Spain’s Unemployment Now Approaching Six Million
January 11th, 2013
According to the latest estimates from Eurostat, the EU statistics agency, the unemployment rate reached 26.6% of the Spanish workforce in November.
This figure means that the number of unemployed in Spain is now around six million people, if in fact this number has not already been exceeded.
The National Statistics Institute is the body responsible for compiling the statistics on unemployment in Spain for Eurostat, whose figures are the only valid ones before the European Commission. Although the Labour Force Survey is quarterly, the Institute prepares monthly estimates, as in this case.
According to the National Statistics Institute’s last Labour Force Survey, September closed with unemployment at 25.02%, which was four-tenths and 85,000 more people unemployed than in the second quarter. The Eurostat data supposes an increase of 1.6% in the unemployment rate over September, when it reached 5,778,100 unemployed.
Unemployment rose to 11.8% in the eurozone, which is one-tenth more than in October and 1.2% higher than the previous year.

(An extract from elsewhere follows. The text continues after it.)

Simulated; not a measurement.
{"formula": "Ag2Cr2TiS6", "space_group": "P-31m", "property": "magnetic ordering temperature, exchange couplings and magnons", "method": {"name": "r²SCAN fit to collinear orders' energies, with a classical Monte Carlo", "program": "The DFT code and UppASD 6.0.2", "known_error": "On insulators in our tests, it came within a quarter of the measured ordering temperature for 8 of 17, and was mostly too high."}, "notes": ["The couplings are from the energies of collinear orders, with the relaxed crystal held. 13 runs were made, in cells of up to 22 atoms. The k-meshes have 45 to 90 points.", "The magnons are from linear spin-wave theory without anisotropy.", "The Curie–Weiss temperature is much rougher than an ordering temperature, and can have the wrong sign where couplings compete.", "A coupling's neighbours are the number of such pairs that an atom of its first site has, on average.", "With the same couplings, quantum spins S would have mean-field and Curie–Weiss temperatures (S + 1)/S times as large as these classical ones.", "For Cr, Mn, Fe and Ni, r²SCAN's couplings are about 1.2 to 2.2 times too strong (judging by Alaei et al., arXiv:2504.15764). Classical spins order too low, which partly hides that in the temperature.", "The remaining notes are on the crystal's structure and ground state.", "r²SCAN can choose the wrong magnetic order, or give one to a crystal that really has none."], "caution": "The crystal's structure or ground state is in some doubt; see the notes after the results.", "values": {"neel_temperature_K": 37, "mean_field_temperature_K": 63, "curie_weiss_temperature_K": 40, "model_keeps_the_order": true, "magnon_bandwidth_meV": 19, "fastest_magnon_speed_km_per_s": 1.9, "slowest_magnon_speed_km_per_s": 1.3, "mean_spins_with_what_they_induce_μB": {"Cr": 3.0}, "chief_couplings": [{"pair": "Cr–Cr", "distance_Å": 3.49, "neighbours": 3, "spins": "parallel", "J_meV": 4.4}, {"pair": "Cr–Cr", "distance_Å": 6.04, "neighbours": 6, "spins": "parallel", "J_meV": 1.04}, {"pair": "Cr–Cr", "distance_Å": 6.42, "neighbours": 2, "spins": "opposed", "J_meV": -0.23}, {"pair": "Cr–Cr", "distance_Å": 6.97, "neighbours": 3, "spins": "parallel", "J_meV": -2.06}, {"pair": "Cr–Cr", "distance_Å": 7.31, "neighbours": 6, "spins": "opposed", "J_meV": -0.42}]}, "structure": {"cell": {"a": 6.037, "c": 6.423}, "sites": [["Ag", "2c", "1/3", "2/3", 0], ["Cr", "2d", "1/3", "2/3", 0.5], ["Ti", "1b", 0, 0, 0.5], ["S", "6k", 0.3338, 0, 0.2886]], "relaxed_in": "r²SCAN", "starting_structure": "a calculated one from the Alexandria database"}, "ground_state": {"method": "r²SCAN", "program": "dft", "energy_above_hull_meV_per_atom": 24, "magnetic_order": "antiferromagnetic"}, "notes_on_the_results": {"notes": ["They are fitted to E = −Σ J e·e over pairs of unit vectors, so a positive J favours parallel spins. There are 5 couplings, out to 7.3 Å, which take in those of longer bonds. The fit misses the energies by 0.14 meV per spin, where those energies span 15 meV per spin.", "All of one atom's couplings add up to: Cr +16.3 meV. In such a sum each counts as positive where it favours this order. In the model, parallel spins lie 3.0 meV per spin above this order, with the structure held.", "In the model this order is stable against every small turn, so no spiral, canting or other order lies lower.", "The remaining notes are on the crystal's structure and ground state.", "The crystal's relaxation began in space group C2/m with 11 atoms in the primitive cell, and ended within 0.03 Å of the higher symmetry of space group P-31m.", "Without a U, the gap in r²SCAN of a compound with moments on an open d shell can be several times too narrow."]}, "run_times": {"this_property": ["r²SCAN single point, 11 runs (22 atoms, spin-polarised): from 12 s (45 k-points) to 23 s (48 k-points) on 16 vCPUs (AMD EPYC), summing to 2.7 min.", "r²SCAN single point, 2 runs (11 atoms, 90 k-points, spin-polarised): 30 to 40 s each on 4 vCPUs (AMD EPYC).", "UppASD, classical Heisenberg Monte Carlo temperature scan with the model's ground state and spin waves (4 spins and 40 couplings per cell, supercells of some thousands of spins): 16 s on 16 vCPUs (Intel Xeon).", "Together these used 52 vCPU-minutes."]}}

In addition, the unemployment rate reached 10.7% in the European Union as a whole, in line with the data for the previous month, but seven points more than in the same month of 2011.
Eurostat estimates that 26 million people were unemployed in November in the European Union, of which 18.8 million were in the eurozone, representing a net monthly increase in unemployment of 154,000 in the European Union and 113,000 in the eurozone.

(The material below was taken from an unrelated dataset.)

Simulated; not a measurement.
{"formula": "Cu2Sc2Ge4O13", "space_group": "P2_1/m", "property": "refractive index and optical absorption", "method": {"name": "r²SCAN by independent particles, moved to HSE06's gap, without excitons, local fields, phonons or spin–orbit coupling", "program": "dft", "known_error": "We have no test on magnets, and in our tests on 54 other crystals with direct gaps over 1.2 eV, it missed the refractive index measured below the gap by 3% on average."}, "notes": ["The onsets share the error of HSE06's gap. In our tests on nine magnetic oxides of copper, HSE06's gap was always wider than the measured one, by 1.4 eV on average.", "Coordinates of k are in the reciprocal axes of the conventional cell.", "The remaining notes are on the crystal's structure and ground state.", "r²SCAN can choose the wrong magnetic order, or give one to a crystal that really has none."], "caution": "Some of these results are doubtful; see the notes after them.", "values": {"refractive_index_at_long_wavelengths": 1.78, "electronic_permittivity": 3.16, "refractive_index_at_589_nm": 1.8, "refractive_index_at_589_nm_by_polarisation": {"along a": 1.77, "along b": 1.77, "perpendicular to the ab plane": 1.86}, "birefringence_at_long_wavelengths": 0.077, "birefringence_at_589_nm": 0.086, "abbe_number": 44, "onset_of_direct_absorption_at_1_per_μm_eV": 4.44, "onset_above_band_gap_eV": 0.01, "onset_of_direct_absorption_at_10_per_μm_eV": 4.52, "direct_absorption_at_589_nm_per_μm": 0, "efficiency_of_an_ideal_solar_cell_0.5_μm_thick_by_direct_absorption_percent": 0.0}, "structure": {"cell": {"a": 4.909, "b": 8.733, "c": 12.343, "beta": 95.83}, "sites": [["Cu", "4f", 0.0473, 0.0028, 0.1233], ["Sc", "4f", 0.0472, 0.5607, 0.3723], ["Ge", "2e", 0.3997, 0.25, 0.4856], ["Ge", "2e", 0.5048, 0.25, 0.7682], ["Ge", "2e", 0.6052, 0.25, 0.0071], ["Ge", "2e", 0.6698, 0.25, 0.2473], ["O", "2e", 0.209, 0.25, 0.6773], ["O", "2e", 0.3595, 0.25, 0.894], ["O", "2e", 0.44, 0.25, 0.1269], ["O", "2e", 0.4513, 0.25, 0.3475], ["O", "2e", 0.7111, 0.25, 0.5671], ["O", "4f", 0.1271, 0.585, 0.7495], ["O", "4f", 0.1944, 0.5848, 0.9958], ["O", "4f", 0.21, 0.0821, 0.4959], ["O", "4f", 0.2894, 0.5871, 0.2403]], "relaxed_in": "r²SCAN", "starting_structure": "a measured one from the Crystallography Open Database"}, "ground_state": {"method": "r²SCAN", "program": "dft", "energy_above_hull_meV_per_atom": 16, "magnetic_order": "antiferromagnetic"}, "notes_on_the_results": {"notes": ["Every transition is moved up by 2.44 eV, which makes the least direct gap 4.44 eV, as in HSE06. That is also its band gap, to within 0.02 eV.", "The transition across r²SCAN's least direct gap, at the zone-boundary point k = (0, 0, 0.5), is weak: its Kane energy 2|p|²/m is 0.03 eV, as a mean over polarisations. No transition at that point up to 3.0 eV higher has a mean Kane energy of 1 eV. But absorption is strong just above that gap, so the transition across the least direct gap doesn't describe the edge.", "Some polarisation reaches 1 per μm at 4.44 eV, and at 4.52 eV all of them do, a spread of 0.08 eV. The first polarisation lies nearly perpendicular to the ab plane and the last at 4° from a, 88° apart.", "Up to 11 eV, the mean ε₂, smoothed, has peaks of 0.76 at 4.6 eV, 0.41 at 4.9 eV and 3.3 at 9.4 eV.", "The shift exceeds the gap that it corrects, so the strength of the absorption near the edge is uncertain. Where that absorption is strong, the index is uncertain too, even at long wavelengths. In a magnet one shift for all transitions is crude, and those within an ion's own shell, which colour many such crystals, are missing.", "The remaining notes are on the crystal's structure and ground state.", "Without a U, the gap in r²SCAN of a compound with moments on an open d shell can be several times too narrow."]}, "run_times": {"this_property": ["HSE06 single point with band energies (42 atoms, 20 k-points, bands at 6 k-points, spin-polarised): 2.1 min on 32 vCPUs (AMD EPYC).", "r²SCAN single point with independent-particle optics, 2 runs (42 atoms, 72 k-points, spin-polarised): 3.3 min (1 k-point for the optics, 78 empty bands) and 55 min (137 empty bands) on 16 vCPUs (AMD EPYC).", "Together these used 17 vCPU-hours."]}}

El Mundo reported that the lowest unemployment rates were recorded in Austria (4.5%), Luxembourg (5.1%), Germany (5.4%) and the Netherlands (5.6%), while the highest were those recorded for Spain (26.6%) and Greece (26% in September 2012).
The male unemployment rate rose one-tenth in the eurozone (to 11.7%) and in the European Union (to 10.8%) compared with October. Female unemployment remained stable in both regions at 11.8% and 10.7%, respectively.
The unemployment rate among those under 25 years old rose two-tenths in the eurozone, to 24.4%, while in the European Union as a whole it reached 23.7%, two points more than the previous month.
Spain recorded a rate of 56.5% unemployment among young people, compared to 55.8% in October; behind only the 57.6% recorded in Greece (although the data for Greece is for the month of September).
For male unemployment, Spain again registered the worst data in the whole of Europe, with a rate of 26.2%, three percentage points more than in October, while the rate among the Spanish rose to 27%, four tenths more than the previous month, and only better than the rate of 30.1% affecting the Greeks.